## Parker Rogers and Richard Evans, Department of Economics

The purpose of this project was to estimate a function that describes who are the recipients of inheritances among different age and income groups and to incorporate that function into a dynamic macroeconomic model to simulate the effects of inheritances on wealth inequality in the United States.

Our project provides a more detailed way of modeling the dynamics of inheritances in macroeconomic models. Currently, many dynamic macroeconomic models incorporate how inheritances are distributed using two methods. Each method represents an extreme assumption that is almost assuredly not true.
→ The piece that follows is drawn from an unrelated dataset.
According to rev-vdW-DF2, cyclo[C(CHC)CH(O)CHCCHCH]* + O* → cyclo[C(CHC)CH(O)CHCCCH]* + OH* on Ru(10-11) (remark: not checked against measurements) has a reaction energy with each species adsorbed separately of 0.60 eV.

According to r2SCAN+rVV10//rev-vdW-DF2, MoOF4* dissociation to MoOF3* + F* at the (111) surface of molybdenum (remark: this method puts whole depositions too far uphill) has a reaction energy with each species adsorbed separately of -1.11 eV.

The first method of inheritance distribution gives all of the inheritances left from a dying individual to individuals who are in their same income group. This method fails to model many altruistic wealth transfers that occur in the economy as well as any distribution of that wealth to other income groups. For example, it fails to simulate individuals who give an altruistic inheritance to poorer family members who belong to a different income group. This hinders the accuracy of the model in predicting the effect of inheritances on wealth inequality, and may lead to incorrect predictions of the effects of certain policy implementations.

The second method of inheritance distribution splits the inheritances from all individuals equally among all income groups. This method assumes that all income groups receive equal inheritances, which does not accurately portray inheritance behavior according to macroeconomic data.

Our model will provides a cutting-edge distribution of inheritances among different age and income groups that reflects the behavior of Americans by using data in the Survey of Consumer Finances (SCF).

The results from our project were promising. Using the programming language Python, we gathered fifteen years of data from the Survey of Consumer Finances, a triennial survey conducted by the Federal Reserve, to more accurately determine which Americans receive inheritances. The results from our computation are exciting. Here is a graph depicting the distribution of inheritances, as a percentage of total inheritances, given among different age and income categories,where ability types one through seven are different income groups categorized using the following annual income amounts: 1: Under $15000, 2: $15000 – $24,999, 3: $25,000 – $49,999, 4: $50,000 – $74,999, 5: $75,000 – $99,999, 6: $100,000 – $250,000, 7: $250,000 or more.

Notice the peak located between ages 55 and 65 on Illustration 1. This is consistent with other literature that analyzes only the relationship between age groups and rates of inheritance reception.

With the data gathered, we used a Multivariate Kernel Density Estimator to approximate a smoothed distribution of inheritances among these different age and income groups. The fitted result is seen in Illustration 2.

With this smooth fitted kernel we can use this distribution with any model specifications. For example, if a model calls for only two income groups and two age groups, we can alter the distribution to portray how inheritances are distributed among those specified age and income groups.

After fitting this distributional form, we put the distribution into the model proposed by Jason Debacker et al. in his paper Dynamic General Equilibrium Tax Scoring Model. By plugging our data-driven distribution of bequests into their model, we were able to more accurately predict the effect that inheritances have on wealth inequality.

By applying this accurate and flexible distribution of inheritances to dynamic macroeconomic models, we can better predict the effects that inheritances have on wealth inequality. These predictions can have substantial policy implications as we can see how certain policy changes, like changing the estate tax, will affect the distribution of wealth.